The operator-state correspondence in CFT gives a 1-1 mapping between operators $\phi(z,\bar{z})$ and states $|\phi\rangle$, $$ |\phi\rangle=\lim_{z,\bar{z}\mapsto 0} \phi(z,\bar{z}) |0\rangle $$ where $|0\rangle$ is the $SL(2,\mathbb{Z})$ invariant vacuum.
Why can't we have a similar operator-state correspondence in non-CFT QFTs? Can't we just map operators to states by acting with the operator on the vacuum state?
The operator-state correspondence says that all states in the theory can be created by operators which act locally in a small neighborhood of the origin. That is to say that the entire Hilbert space of a CFT can be thought of as living at a single point. The key here is that for CFTs we have radial quantization, and states evolve radially outwards unitarily from the origin. This corresponds to the limit $z, \bar z \rightarrow 0$.
If you wanted to do the same for an ordinary QFT, the analagous thing would be associating a Heisenberg picture operator $\Phi$ with the state $\displaystyle \lim_{t \rightarrow -\infty} \Phi(t) | 0 \rangle$. The biggest problem here is that now one can't think of these as local operators acting at a single point if you want to get the full Hilbert space of the theory. Obviously one always has a map from operators to states just by acting the operators on the vacuum as above, but only for CFTs does the map go the other way that every state corresponds uniquely to a single local operator.
A small enhancement to the answer above, also meant as a answer to the comment of @LoganM. In general you can do the same steps, you can do the coordinate transformation to $z,\bar{z}$, and then look at the limit z to 0. This seems to give only one point, hence a local operator but if we look at the metric under this coordinate transformation we see that the metric diverges here. Even though the circle shrinks to a point when taking $z\bar{z} \rightarrow 0$, the metric diverges simultaneously.
This is analogous to the case in Penrose Diagramms. Even though diagrammatically all points in space seems to converge to one event at $t\rightarrow \infty $, the distance between each spatial point in the diagram diverges, while the points become infinitive narrow. What really happens to all points in space is, that their separation stays about the same also at the limit $t\rightarrow \infty $.

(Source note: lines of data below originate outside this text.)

DFT results

| formula | symmetry | theory | volume [Å³/atom] | experimental value |
|---|---|---|---|---|
| PrIr3B2 | P6/mmm | r²SCAN | 13.8 | volume = 13.60 Å³/atom (diffraction) |
| Ba2IrAl2 | R-3m | r²SCAN | 32.0 | - |
| half-Heusler MgCuBi | F-43m | r²SCAN | 21.4 | - |
| Ca2PdZn3Al4 | P-4m2 | r²SCAN | 19.1 | - |
| U2NpHfN4 | P2/m | r²SCAN | 13.9 | - |
| RhZr6Br15 | Im-3m | r2SCAN+rVV10 | 28.3 | - |
| Bi4CuTe7 | P-3m1 | r2SCAN+rVV10 | 32.1 | - |
| NbFePt6 | P4/mmm | r²SCAN | 15.2 | - |
| YScCSe | P63mc | r²SCAN | 18.3 | - |
| MgHf2TiN4 | Imma | r²SCAN | 10.8 | - |
| YBO3 | P-1 | r²SCAN | 11.1 | YBO3 (Cmcm): volume = 10.89 Å³/atom (diffraction) |
| LaAgSbH | P4/nmm | r²SCAN | 20.3 | - |
| Ce4FeBi2 | I4/mmm | r2SCAN+rVV10 | 29.1 | - |
| Zr3Rh2PdZn2Al | Amm2 | r²SCAN | 17.0 | - |
| C3H3F3N4 | P21/c | r2SCAN+rVV10 | 9.9 | volume = 10.73 Å³/atom (153 K, diffraction) |
| Na2TmYTe4 | P2/m | r2SCAN+rVV10 | 30.7 | - |
| Ca3Mg2Cu2As4 | P-3m1 | r²SCAN | 21.3 | - |
| K5PtAuO2 | P4/mmm | r2SCAN+rVV10 | 27.6 | - |
| Y3Co4Si4 | Immm | r²SCAN | 16.3 | - |
| K2SrHgCl6 | R3 | r2SCAN+rVV10 | 30.0 | - |
| La2CuAuAl6 | P4mm | r²SCAN | 20.2 | - |
| CaMn3Sn4O12 | Im-3 | r2SCAN+U | 11.9 | - |
| YMgAu2Zn2 | P-3m1 | r²SCAN | 18.9 | - |
| Cs3Bi7Se12 | Cm | r2SCAN+rVV10 | 33.0 | volume = 33.29 Å³/atom (293 K, diffraction) |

In general you can bring an event that was infinite far away (i.e. $t\rightarrow \infty $) to a finite distance (i.e. $z \rightarrow 0$), but you will encounter a singularity in the metric then (that is what we do in Penrose diagrams). This gives then an easy way to find the operator from the state, because we time evolved a finite distance in time which is obviously invertible. This operator sits only at z=0 but as argued this does not imply that the operator is local.
The relevant aspect of the CFT is therefore, that we can render the metric finite even though you are looking at $t\rightarrow \infty $ where it should explode otherwise.
The transformation that is allowed because we are dealing with a CFT brings all the points at $t\rightarrow \infty $ to the same event. Before this transformation the point z=0 only looks like a point because we hide the real extent of it in the singular metric. Now it is indeed a point and the operator at z=0. Hence, we can conclude that the operator is local from the fact that it sits only at z=0.